M5.4 earthquake shakes northern Pakistan
What do we know about faults in the eastern Sulaiman Range?
Earthquake Insights is an ad-free newsletter written by two earthquake scientists. Our posts are written for a general audience, with some advanced science thrown in! To get these posts delivered by email, become a free subscriber. If you would like to support our work here, please also consider a paid subscription.
اس پوسٹ کو اردو میں پڑھنے کے لیے (گوگل نے خود بخود ترجمہ کیا ہے)، یہاں کلک کریں۔
A magnitude 5.4 earthquake struck Pakistan at 12:28 local time on September 11, 2024 (07:28 UTC). Two people near the epicenter reported intensity VIII shaking (severe), although if shaking this strong occurred, it must have been over a pretty small area. The USGS PAGER estimates that more than one million people experienced intensity V (moderate). The USGS does not have a lot of seismometers in this part of the world; the closest instruments in its network are in Islamabad (370 km to the northeast) and Kabul, Afghanistan (397 km to the north-northwest), both of which recorded intensity II.
We are not aware of any reports of damage at this time, but with shaking at this level, local damage is possible, especially given that the USGS PAGER system indicates that structures in this region are extremely vulnerable. Testimonies to the EMSC report only mild shaking, but are currently limited to areas >130 km from the epicenter. You can submit your own report to the USGS and EMSC to improve our understanding of the event (even if you did not feel it — that, too, is useful information).
Most of the felt shaking is expected to have been to the east of the epicenter, for two reasons. First, shaking in the east was likely amplified by the soft sediments that underlie the plains to the east, in contrast to stronger rocks holding up the mountainous regions to the west. Second, many more people live in those plains, along the banks of the Indus River and its tributaries. This is a classic problem for earthquake hazards — that the areas most desirable for habitation overlap with regions that generally shake more strongly.
The earthquake occurred along the front of the Sulaiman Range, a mountainous region that marks the western edge of the gigantic India-Asia collision zone. While the Himalayas are the most famous mountains being raised by this bulldozer-like collision, the lower ranges along the east and west sides are also interesting - and hazardous.
Let’s take a moment to appreciate how spectacular this mountain range is, using satellite imagery fused with terrain data:
Tectonically, this is an unusual and interesting spot. While India is mostly colliding with Eurasia (crumping up and thickening the crust of the Tibetan Plateau), the sides of the collision aren’t exactly collisional: here, the plate motions are mostly parallel to the plate boundaries.
Usually, when plates move parallel to boundaries, we expect to see the development of strike-slip faults.
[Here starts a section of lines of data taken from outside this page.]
| Compound | Symmetry | Case | Functional | Result |
|---|---|---|---|---|
| trigonal YMg₂VN₄ | P3₁21, #152 | temperature: 300 | ML-r2SCAN meta-GGA | mean lattice thermal conductivity with one isotope of each element at 300 K by the Boltzmann equation in r2SCAN 3 W/(m K) |
| orthorhombic Cs₂Sc₃Tl₃Se₂O₁₆ | Ibca, #73 | - | ML-r2SCAN meta-GGA | mean lattice thermal conductivity with one isotope of each element at 300 K by the Boltzmann equation in r2SCAN 1.9 W/(m K) |
| trigonal ordered Ba₀.₅Ca₀.₅Ga₁₂O₁₉ | P3, #143 | - | ML-r2SCAN meta-GGA | mean lattice thermal conductivity with one isotope of each element at 300 K by the Boltzmann equation in r2SCAN 5 W/(m K) |
| CsNaHfS3 | Cmcm | temperature: 300 | ML-r2SCAN+rVV10 | mean lattice thermal conductivity with one isotope of each element at 300 K by the Boltzmann equation in r2SCAN 1.8 W/(m K) |
| tetragonal PrOBr | P4/nmm, #129 | at 300 K | ML-r2SCAN+rVV10 | isotopically pure lattice thermal conductivity 7 W/(m K) |
| Be5Tl8Te12RhPb2 | Pbcn | temperature: 300 | ML-r2SCAN meta-GGA | mean lattice thermal conductivity with one isotope of each element at 300 K by the Boltzmann equation in r2SCAN 0.30 W/(m K) |
| triclinic ordered Ba₀.₂₅Sr₀.₇₅Te | P1̄, #2 | - | ML-r2SCAN+rVV10 | mean lattice thermal conductivity with one isotope of each element at 300 K by the Boltzmann equation in r2SCAN 5 W/(m K) |
| tetragonal BaNa₂P₄O₁₂ | P4/nbm, #125 | at 300 K | ML-r2SCAN meta-GGA | isotopically pure lattice thermal conductivity 1.9 W/(m K) |
| DyB4W | Pbam | - | ML-r2SCAN meta-GGA | mean lattice thermal conductivity with one isotope of each element at 300 K by the Boltzmann equation in r2SCAN 40 W/(m K) |
| rhombohedral Bi₂TeO₂ | R3̄m, #166 | - | ML-r2SCAN+rVV10 | mean lattice thermal conductivity with one isotope of each element at 300 K by the Boltzmann equation in r2SCAN 1.5 W/(m K) |
| Na2ThPdBrCl5 | P21/c | at 300 K | ML-r2SCAN+rVV10 | isotopically pure lattice thermal conductivity 0.6 W/(m K) |
| triclinic Zn₂Al₃Sb₃Te₂ | P1̄, #2 | at 300 K | ML-r2SCAN meta-GGA | isotopically pure lattice thermal conductivity 11 W/(m K) |
| PrMnSnO5 | P-1 | at 300 K | ML-r2SCAN+U | isotopically pure lattice thermal conductivity 5 W/(m K) |
| rhombohedral Rb₃B₆O₁₀Cl | R3m, #160 | at 300 K | ML-r2SCAN meta-GGA | isotopically pure lattice thermal conductivity 1.7 W/(m K) |
| trigonal BiAlTeO₆ | P312, #149 | - | ML-r2SCAN meta-GGA | mean lattice thermal conductivity with one isotope of each element at 300 K by the Boltzmann equation in r2SCAN 7 W/(m K) |
| tetragonal Ni₂Te₂O₅Br₂ | P4̄, #81 | at 300 K | ML-r2SCAN meta-GGA | isotopically pure lattice thermal conductivity 1.4 W/(m K) |
| tetragonal Sr₄Al₂Te₂S₅ | P4/mbm, #127 | at 300 K | ML-r2SCAN+rVV10 | isotopically pure lattice thermal conductivity 1.8 W/(m K) |
| orthorhombic K₂Ca₂LuAsBr₆ | Pnma, #62 | at 300 K | ML-r2SCAN+rVV10 | isotopically pure lattice thermal conductivity 0.6 W/(m K) |
| monoclinic ordered Ta₀.₅Nb₀.₅IrGe | Pm, #6 | temperature: 300 | ML-r2SCAN meta-GGA | mean lattice thermal conductivity with one isotope of each element at 300 K by the Boltzmann equation in r2SCAN 25 W/(m K) |
| tetragonal Mg₉Ta₄Nb₂O₂₄ | P4₁, #76 | at 300 K | ML-r2SCAN meta-GGA | isotopically pure lattice thermal conductivity 5 W/(m K) |
| Ba3WO6 | R-3 | temperature: 300 | ML-r2SCAN meta-GGA | mean lattice thermal conductivity with one isotope of each element at 300 K by the Boltzmann equation in r2SCAN 2.8 W/(m K) |
| monoclinic Sr₃Ga₂As₄ | C2/c, #15 | temperature: 300 | ML-r2SCAN meta-GGA | mean lattice thermal conductivity with one isotope of each element at 300 K by the Boltzmann equation in r2SCAN 1.6 W/(m K) |
| orthorhombic Y₂CdSe₄ | Pnma, #62 | - | ML-r2SCAN+rVV10 | mean lattice thermal conductivity with one isotope of each element at 300 K by the Boltzmann equation in r2SCAN 2.1 W/(m K) |
| CsHgAlSe3 | P21/c | at 300 K | ML-r2SCAN meta-GGA | isotopically pure lattice thermal conductivity 0.3 W/(m K) |
| rhombohedral RuNiF₆ | R3̄, #148 | temperature: 300 | ML-r2SCAN meta-GGA | mean lattice thermal conductivity with one isotope of each element at 300 K by the Boltzmann equation in r2SCAN 9 W/(m K) |
| orthorhombic TmGaO₃ | - | at 300 K | ML-r2SCAN+U | isotopically pure lattice thermal conductivity 7 W/(m K) |
| Li3AgSe2 | Ibam | temperature: 300 | ML-r2SCAN meta-GGA | mean lattice thermal conductivity with one isotope of each element at 300 K by the Boltzmann equation in r2SCAN 2.1 W/(m K) |
| monoclinic SrEu(OH)₂I₂ | Cm, #8 | at 300 K | ML-r2SCAN meta-GGA | isotopically pure lattice thermal conductivity 1.3 W/(m K) |
| NbBiO4 | I41/amd | at 300 K | ML-r2SCAN meta-GGA | isotopically pure lattice thermal conductivity 1.9 W/(m K) |
| Cu2CdSiSe4 | Pmn21 | - | ML-r2SCAN meta-GGA | mean lattice thermal conductivity with one isotope of each element at 300 K by the Boltzmann equation in r2SCAN 2.9 W/(m K) |
| tetragonal Li₂CaSnSe₄ | I4̄, #82 | temperature: 300 | ML-r2SCAN meta-GGA | mean lattice thermal conductivity with one isotope of each element at 300 K by the Boltzmann equation in r2SCAN 1.7 W/(m K) |
| orthorhombic Cr₃BO₆ | Pnma, #62 | at 300 K | ML-r2SCAN+U | isotopically pure lattice thermal conductivity 33 W/(m K) |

And indeed, there are strike-slip faults along the western boundary of the Indian Plate — most notably, the Chaman Fault, which produced (among other things) the M7.7 Balochistan earthquake in 2013.
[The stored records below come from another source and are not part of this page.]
Q: What does an ML model of a dielectric-dependent hybrid with spin–orbit coupling give for the AgTaO$_3$–BaZrO$_3$ heterointerface, pseudomorphic on LaInO$_3$(001) (remark: this method failed a lab check)?
A: The conduction band offset (BaZrO$_3$ relative to AgTaO$_3$) is 1.32 eV.

Q: What does an ML model of the study of a defect (r²SCAN, against HSE06's band edges, with one trapped carrier's self-interaction removed) give for Al substituting for Sn (Al$_\text{Sn}$) in Sn$_2$MgO$_5$ [Cmcm] (remark: further charges may be stable)?
A: The energy of formation of the defect with the Fermi energy at the gap centre, in the growth limit that favours it is 1.65 eV.

Q: What does ML-HSE06 with spin–orbit coupling give for Al0.75Ga0.25As0.5P0.5/ZnS0.4375Te0.5625 on GaAs(110) (remark: this method failed a lab check)?
A: The conduction band offset (ZnS$_{0.4375}$Te$_{0.5625}$ relative to Al$_{0.75}$Ga$_{0.25}$As$_{0.5}$P$_{0.5}$) is 0.23 eV.

Task: estimate the ML-r²SCAN+rVV10 result for a-Te$_{49}$Se$_{30}$Ge$_{21}$ (remark: a learned potential made the glass).
Answer: per-atom formation energy -0.03 eV/atom

Task: estimate the ML-HSE06 with spin–orbit coupling result for In0.125Ga0.875As/Zn0.875Cd0.125S0.0625Se0.9375 on GaAs(001) (remark: this method failed a lab check).
Answer: conduction band offset (Zn$_{0.875}$Cd$_{0.125}$S$_{0.0625}$Se$_{0.9375}$ relative to In$_{0.125}$Ga$_{0.875}$As) 0.14 eV

Task: estimate the ML-DFT-r2SCAN result for a-Te$_{0.88}$Al$_{0.12}$O$_{1.61}$N$_{0.22}$ (remark: a learned potential made the glass).
Answer: ΔE$_{form}$ -1.51 eV/atom

Q: What does ML-r²SCAN+rVV10 give for Fm-3m LaN(100) on R3m NiS(11-20) (remark: this method failed a lab check)?
A: The W$_{sep}$ is 1.41 J/m².

Task: estimate the ML-DFT-r2SCAN result for Ac$_2$SrO$_4$ [I$\bar{4}$2d].
Answer: estimated band gap 4.08 eV

Q: What does ML-DFT-HSE06 give for C12H26Cl2N2O2 [P-1]?
A: The estimated band gap is 6.69 eV.

Task: estimate the ML-r²SCAN+rVV10 result for a film of In (101) on BaO-terminated BaTiO$_3$ (001) (cubic perovskite structure) (remark: this method failed a lab check).
Answer: W$_{sep}$ 0.57 J/m²

Task: estimate the ML-DFT-HSE06 result for a neutral O vacancy in LaAlO3 [Pnma] (O-rich).
Answer: defect formation enthalpy ΔH$_f$ 6.63 eV

Task: estimate the ML-r²SCAN with HSE06 band edges result for CrP2 on SiGe(110) (remark: this method failed a lab check).
Answer: n-type Schottky barrier 0.60 eV

Task: estimate the ML-r²SCAN with HSE06's shift result for a-Te$_{40}$As$_{30}$Ge$_{22}$Sb$_8$ (remark: a learned potential made the glass; this method failed a lab check).
Answer: estimated optical band gap (Tauc) 0.59 eV

Q: What does ML-HSE06 with spin–orbit coupling give for the Ge–ZnS$_{0.75}$Se$_{0.0625}$Te$_{0.1875}$ heterointerface, pseudomorphic on Ge(110) (remark: this method failed a lab check)?
A: The valence band offset (Ge relative to ZnS$_{0.75}$Se$_{0.0625}$Te$_{0.1875}$) is 1.42 eV.

Task: estimate the ML-DFT-r2SCAN result for Ti$_4$Sr$_2$O$_9$F$_2$ [R$\bar{3}$] (at 300 K).
Answer: lattice thermal conductivity κ$_l$ in the absence of isotopic disorder 2.71 W/mK

Q: What does ML-DFT-r2SCAN give for In$_4$PaN$_2$O$_2$ [C2/c]?
A: The electrical resistivity at 300 K is 35.4 uOhm cm.

Q: What does ML-DFT-r2SCAN give for Co$_3$HfSi$_2$ [C2/m]?
A: The plasma frequency is 1.89 eV.

Task: estimate the ML-r²SCAN+rVV10 result for a film of rhombohedral Ba$_3$As$_2$O$_8$ (01$\bar{1}$2) on cubic BaSnO$_3$ (100) (remark: this method failed a lab check).
Answer: W$_{sep}$ 1.18 J/m²

Q: What does ML-DFT-r2SCAN give for AuTa deposited on a-HfSiO$_4$ (remark: a learned potential made the glass; this method failed a lab check)?
A: The eWF is 4.47 eV.

Q: What does ML-r²SCAN with HSE06 band edges give for Sb substituting for S (Sb$_\text{S}$) in SnSrS$_3$ [Pnma] (remark: further charges may be stable)?
A: The (0/-) charge transition level above the VBM is 1.10 eV.

Task: estimate the ML-DFT-r2SCAN result for Fe$_3$La$_4$C$_5$ [C2/m].
Answer: formation enthalpy -0.17 eV/atom

Task: estimate the ML-DFT-HSE06 result for PtHSBr [R3m].
Answer: estimated band gap 2.21 eV

Q: What does ML-DFT-HSE06 give for Te$_{16}$H$_{14}$N$_2$O$_4$Se [P$\bar{1}$]?
A: The estimated band gap is 1.02 eV.

Task: estimate the ML-HSE06 with spin–orbit coupling result for Si0.96875Ge0.03125/Si0.5625Ge0.4375 on Ge0.9Sn0.1(001) (remark: this method failed a lab check).
Answer: conduction band offset (Si$_{0.5625}$Ge$_{0.4375}$ relative to Si$_{0.96875}$Ge$_{0.03125}$) 0.31 eV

However, the Sulaiman Range was not built from strike-slip motion, and the latest M5.4 earthquake was not a strike-slip event. This high-elevation area is marked by curved anticlines at the surface, evidence of crustal shortening over many millions of years. Why did these mountains develop?
A paper in 1997 tackled this question. Saad Haq and Dan Davis proposed that there might be a relatively rigid block stuck between the Indian and Eurasian Plates, on the eastern side of the Chaman Fault. As the Indian Plate tried to move northward, it jammed against this Katawaz Block, causing additional deformation along its edges.
To test their idea, they built a miniature model of the plate boundary using plexiglass plates covered with sand — one plate for each side of the margin, plus an extra one representing the Katawaz Block. When they moved to the two plates on either side, they found that the block in the middle moved northeastward and rotated, causing the sand above to pile up in a way that resembles the observed shortening in the Sulaiman Range.
A note:
Sandbox models can be a great way to explore how crustal deformation evolves at timescales of seconds rather than millions of years. As a faculty member in Singapore, Judith used to use compressional sandboxes to teach fold-and-thrust belt evolution. If you or someone you know is handy, you can build your own setup using her instructions and run some experiments yourself! You will need plywood, glass, a bit of hardware, a foam block, sandpaper, and sand. Let us know if you try it out!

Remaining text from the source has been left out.